• [REQUIREMENT]
Using the text on the parity of zero, answer each item briefly.
1. How are even numbers defined?
2. What do the weighing pans of the balance scale contain?
3. Which number precedes zero, and which one follows it?
Start of DOCUMENT EXTRACT
Parity of zero

quality of the number zero as either even or odd

Parity of zero is the question whether the number zero is even or odd. General consensus is that the number is even. Even numbers are defined to be integer multiples of two. That way, the numbers two, four and six are even, because they are one times two, two times two, and three times two. With that explanation, zero is also even, because it is zero times two.

Empty balance scale
The weighing pans of this balance scale contain zero objects, divided into two equal groups.

Another explanation is from number theory: The integers are arranged in such a way that even numbers are followed by odd ones, and odd ones by even ones. Zero is preceded by minus one, and followed by one. Both numbers are odd. So it must be even.
End of DOCUMENT EXTRACT
Start of DATASET EXCERPT
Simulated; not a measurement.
{"formula": "Ta6W5Mo", "space_group": "Immm", "property": "orbital make-up of the electronic states", "method": {"name": "r²SCAN, with Löwdin's projections of the states", "program": "our DFT code", "known_error": "In our tests on 61 crystals, our DFT code and VASP agreed within 0.05 eV on a centre and 1 point on a share nine times in ten, but another choice of orbitals often changes a share by 10 to 60% of itself, and typically moves a centre by 0.1 eV, or by 0.3 for an early metal's d and 0.7 for a metal's p."}, "notes": ["Our DFT code projects the states on free atoms' orbitals, made orthogonal by Löwdin's method, and our own script averages over energy, so counts and shares are approximate.", "A shell's centre is the mean energy of the middle 80% of its filled states, over all its element's atoms, and its marks are the means around their 10% and 90% points. Its count includes its share of the bonds, so a formally empty shell has one too.", "Energies are from the Fermi level, and states are counted down to −17 eV. A shell may have gaps between its marks, so its centre is a mean and needn't be a level. Weight in a distant band can pull a mark far out, and the centre too.", "Densities of states are of both spins, and are converged to about 5%, except beside narrow peaks and in dips. Those at the Fermi level are averaged over about 0.1 eV, so beside a steep edge they take in its tail.", "The rest of the states lies in shells that aren't named, such as most elements' outer s, or in no orbital, as between the atoms. Most metals' empty p shells aren't projected on, so their neighbours' counts and shares take in part of that weight.", "These states are calculated without spin–orbit coupling, which would split Ta 5d and W 5d."], "structure": {"cell": {"a": 4.56, "b": 6.448, "c": 13.679}, "sites": [["Ta", "4g", 0, 0.251, 0], ["Ta", "8l", 0, 0.2495, 0.3337], ["W", "2b", 0, 0.5, 0.5], ["W", "4i", 0, 0, 0.1665], ["W", "4j", 0.5, 0, 0.3325], ["Mo", "2c", 0.5, 0.5, 0]], "relaxed_in": "r²SCAN", "starting_structure": "a calculated one from the Alexandria database"}, "values": {"filled_shells": {"Ta 5d": {"electrons_per_atom": 4.0, "centre_eV": -2.11, "lower_mark_eV": -4.3, "upper_mark_eV": -0.5}, "W 5d": {"electrons_per_atom": 5.0, "centre_eV": -2.02, "lower_mark_eV": -4.1, "upper_mark_eV": -0.5}, "Mo 4d": {"electrons_per_atom": 5.3, "centre_eV": -1.97, "lower_mark_eV": -4.1, "upper_mark_eV": -0.5}}, "states_at_the_fermi_level_per_eV_per_atom": 0.75, "mean_states_per_eV_per_atom_in_ranges_from_the_fermi_level": {"−1.5 to 0 eV": 1.28, "−0.3 to 0 eV": 0.92, "0 to 0.3 eV": 0.53, "0 to 1.5 eV": 0.39}, "shares_at_the_fermi_level_percent": {"W 5d": 44, "Ta 5d": 33, "Mo 4d": 8, "the rest": 15}, "states_at_the_fermi_level_per_eV_per_atom_of_its_element": {"Ta 5d": 0.5, "W 5d": 0.79, "Mo 4d": 0.72}}, "ground_state": {"method": "r²SCAN", "program": "our DFT code", "energy_above_hull_meV_per_atom": 10, "magnetic_order": "none"}, "notes_on_the_results": {"notes": ["Within 1.5 eV of the Fermi level the density of states, per eV and atom and averaged over about 0.1 eV, is highest (1.74) at −0.75 eV. It stays above half of that from −2.33 to −0.08 eV, which reaches beyond those 1.5 eV. Within 1.5 eV of the Fermi level it is lowest (0.22) at +1.45 eV."]}, "run_times": {"this_property": ["Our DFT code, r²SCAN single point with density of states (12 atoms, 8×8×8 k-mesh, 15×15×15 k-mesh for the density of states): 61 s on 16 vCPUs (AMD EPYC)."]}}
End of DATASET EXCERPT
• [ANSWER FOR THE TASK]
1. As integer multiples of two.
2. Zero objects, divided into two equal groups.
3. Minus one precedes zero, and one follows it.